[Math] Find the exponential generating function

combinatoricsgenerating-functions

Find the exponential generating function for the number of ways to distribute $r$ people into six different rooms with between two and four in each room.

I understand that an exponential generating function is of the form:
$$ a(x) = \sum_{i=0}^{\infty} \frac{a_i}{i!} x^i$$

My approach to it is that since each room can have either 2, 3 or 4 people in it, then we need to account for the cases where $i=2$, $i=3$, and $i=3$. This means that the exponential generating function would be
$$ \frac{a_2}{2!}x^2 + \frac{a_3}{3!}x^3 + \frac{a_4}{4!}x^4 $$

Since each person being distributed can be treated as the same (only the amount of people being distributed matters) then the integer sequence is just going to be $(1, 1, 1, …)$. Plugging in $a$ gives us

$$\frac{x^2}{2!} + \frac{x^3}{3!} + \frac{x^4}{4!}$$

However, this equation is just accounting for the number of ways to distribute people in one room. Since there are 6 rooms, and the amount of ways to distribute people in all the room together is just

$$ (\frac{x^2}{2!} + \frac{x^3}{3!} + \frac{x^4}{4!})^6 $$

Is this correct?

Best Answer

This is the correct exponential generating function.
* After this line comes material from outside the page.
When a two-dimensional crystal of tin zirconium telluride SnZrTe4 (+1% equibiaxial in-plane strain) is calculated with PBE, the mean nearest-neighbour (NN) spacing is 2.930 angstrom, the separation of the outermost nuclei along the surface normal is 3.542 angstrom, the shortest Te–X distance (X in the first shell) is 2.919 angstrom and the d_max from Te to its first coordination shell is 3.069 angstrom.
When ordered Ge0.5Si0.5O2 (P21/c) (uniaxially strained by +2% along [001], zero transverse strain) is calculated with GLLB-SC, the directional harmonic mean hole mass ⟨1/mh*⟩⁻¹ is 1.553 mₑ.
When intermetallic RuAl2 (P-3m1) (in the unit cell of CoAl2) is calculated with rVV10 (remark: doubtful: differences from other cells or methods may come from unequal k-meshes, smearings or other settings), the lowest optical-branch frequency at the BZ center (negative for an imaginary mode) is 181.3 cm-1.
When ordered Si0.5Ge0.5 (Pmma) (ε_[001] = +1.2%, uniaxial) is calculated with PBEsol, the total energy per atom referenced to zero strain is 1.032 meV atom⁻¹ and the tension-positive uniaxial stress is 1.292 GPa.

To get the number of ways to distribute $r$ (distinguishable!) people into $6$ rooms as stated you want:

\begin{equation*} \left[ \frac{x^r}{r!} \right] \left( \frac{x^2}{2!} + \frac{x^3}{3!} + \frac{x^4}{4!} \right)^6 \end{equation*}

The algebra to get this for $r = 12$ to $r = 24$ is tedious, but not hard (use a computer algebra system!).